Beginning in the late 1870’s Mascart played an increasingly prominent role in national and international scientific organizations and events. Indeed, a substantial portion of his own researches stemmed directly from issues raised at the congresses he attended or presided over. Thus, for example, at the 1881 Exposition Internationale d’Électricité in Paris, it became clear that one of the most important tasks confronting physicists was to originate a universal and coherent system of electrical units. The agreement finally reached on the definitions of the volt and the ohm prompted Mascart to carry out his determinations of the electrochemical equivalent of silver and of the absolute value of the ohm (final agreement was reached in Chicago in 1893). At a number of later congresses of electricians and meteorologists, Mascart played leading organizational and official roles. As president of the general assembly of the Société Internationale des Électriciens held in Paris in May 1887, he was instrumental in creating the Laboratoire Central d’électricité and the École Supérieure d’Électricité. He was repeatedly called upon to serve as a consultant to the French government on matters relating to national defense, public electrical and lighting facilities, and public instruction. Only in the last year of his life did he also consent to advise two private industries. His general prestige is reflected in his election in 1892 as a foreign member of the Royal Society and in his election in 1900 as vice-president of the Institution of Electrical Engineers, the first time this post was ever held by a non-British citizen.

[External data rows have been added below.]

Computed values

Crystal	Symmetry	Case	experiment	Functional	Remark	Result
Pd2AuIn	P4/mmm	-	-	r2SCAN	-	density of electronic states g(E) within roughly 0.2 eV on either side of the Fermi level 0.173 states/eV per atom; Fermi velocity averaged over the Fermi surface 6.327 10⁵ m/s; Voigt–Reuss–Hill shear modulus 56.87 GPa; Young's modulus E in the Hill approximation 151.9 GPa; C11 211.6 GPa; C12 118.4 GPa
CdMg2STe2	C222	-	-	PBEsol+D3	-	calculated Eg (direct) 0.579 eV
TlNbO3	P4mm	-	-	HSE06	-	mean atomic volume 17 Å³ per atom
BaAgBi	P63/mmc	-	-	PET-OMat-S (machine-learned potential)	without LO-TO splitting	top zone-centre optical mode 115 1/cm
InGa2BP4	R3m	-	-	LDA	-	mean atomic volume 19 Å³ per atom
FeSi-type PdAl	-	[110]–[001] shear strain: +0.75%	-	PBEsol	-	minimum optical phonon frequency ω_min at the Γ point (imaginary modes negative) 130.9 1/cm
LiScRhAs	F-43m	-	-	PBEsol on HSE06 bands with spin–orbit coupling	-	orientation-averaged electron mobility at 300 K 51.22 cm²/(V s); one-third of the trace of the hole mobility tensor at 300 K 185.9 cm²/(V s)
ScGaN2	R-3m	-	-	SCAN+rVV10	-	calculated Eg (direct) 3.325 eV
Ag2FeSnS4	Fmm2	-	Ag2FeSnS4 (I-42m): volume 22.57 Å³/atom (diffraction)	HSE06	-	mean atomic volume 23 Å³ per atom
Al3BP4	P-4m2	cell parameters taken from Ga3BP4	-	DD-RSH-CAM	-	calculated Eg (direct) 1.808 eV
LaSeO3H	P21/m	-	-	PBEsol	-	low-frequency dielectric constant 10
B2PSb	R3m	under biaxial strain of +4.5% in the (0001) plane, other dimensions fixed	-	WC+SOC	-	calculated energy band gap 0.5 eV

Of medium height and of great physical stamina, Mascart was a leader who could readily get to the essence of arguments and quietly persuade others of a course of action in which he believed. An experimental physicist with a thorough command of mathematics, he could easily step outside of his laboratory and point the way to practical results in technology or policy making. He was a grand officier of the Légion d’Honneur, an honor—one of his many—that he valued very highly. He died after a serious operation, at the age of seventy-one.

BIBLIOGRAPHY

I. Original Works. Mascart’s most important papers are “Recherches sur le spectre solaire Ultra-violet et sur la détermination des longueurs d’onde,” in Annales scientifiques de I’école normale supérieure, 1 (1864), 219–262, his doctoral thesis, also published separately (Paris, 1864); “Recherches sur la détermination des longueurs d’one,” ibid., 4 (1867), 7–37, the 1866 Prix Bordin memoir; “Sur les modifications qu’éprouve la lumière par suite du mouvement de la source lumineuse et du movement de I’observateur,” ibid., 2nd ser., 1 (1872), 157–214; 3 (1874), 363–420, the 1874 Grand Prix memoir; “Sur I’équivalent électrochimique de I’argent,” in Journal de physique theéorique et appliquée, 2nd ser., 3 (1884), 283–286; and “Détermination de I’ohm et de sa valeur en colonne mercurielle,” in Annales de chimie et de physique, 4the ser., 6 (1885), 5–86, written with F. de Nerville and R. Benoit. An interesting review article of Mascart’s is “The Age of Electricity,” in Report of the Board of Regents of the Smithsonian Institution (1894), 153–172. His many textbooks —he was one of the most prolific textbook writers of all time—are cited above.

II. Secondary Literature. See Paul Janet, “La vie et les oeuvres de E. Mascart,” in Revue générale des sciences pures et appliquées, 20 (1909), 574–593; the obituary notices in Nature, 78 (1908), 446–448; and Journal de physique théorique et appliquée, 4th ser., 7 (1908), 745; and the portrait in Edward D. Adams, Niagara Power, I (Niagara Falls, N.Y., 1927), 191.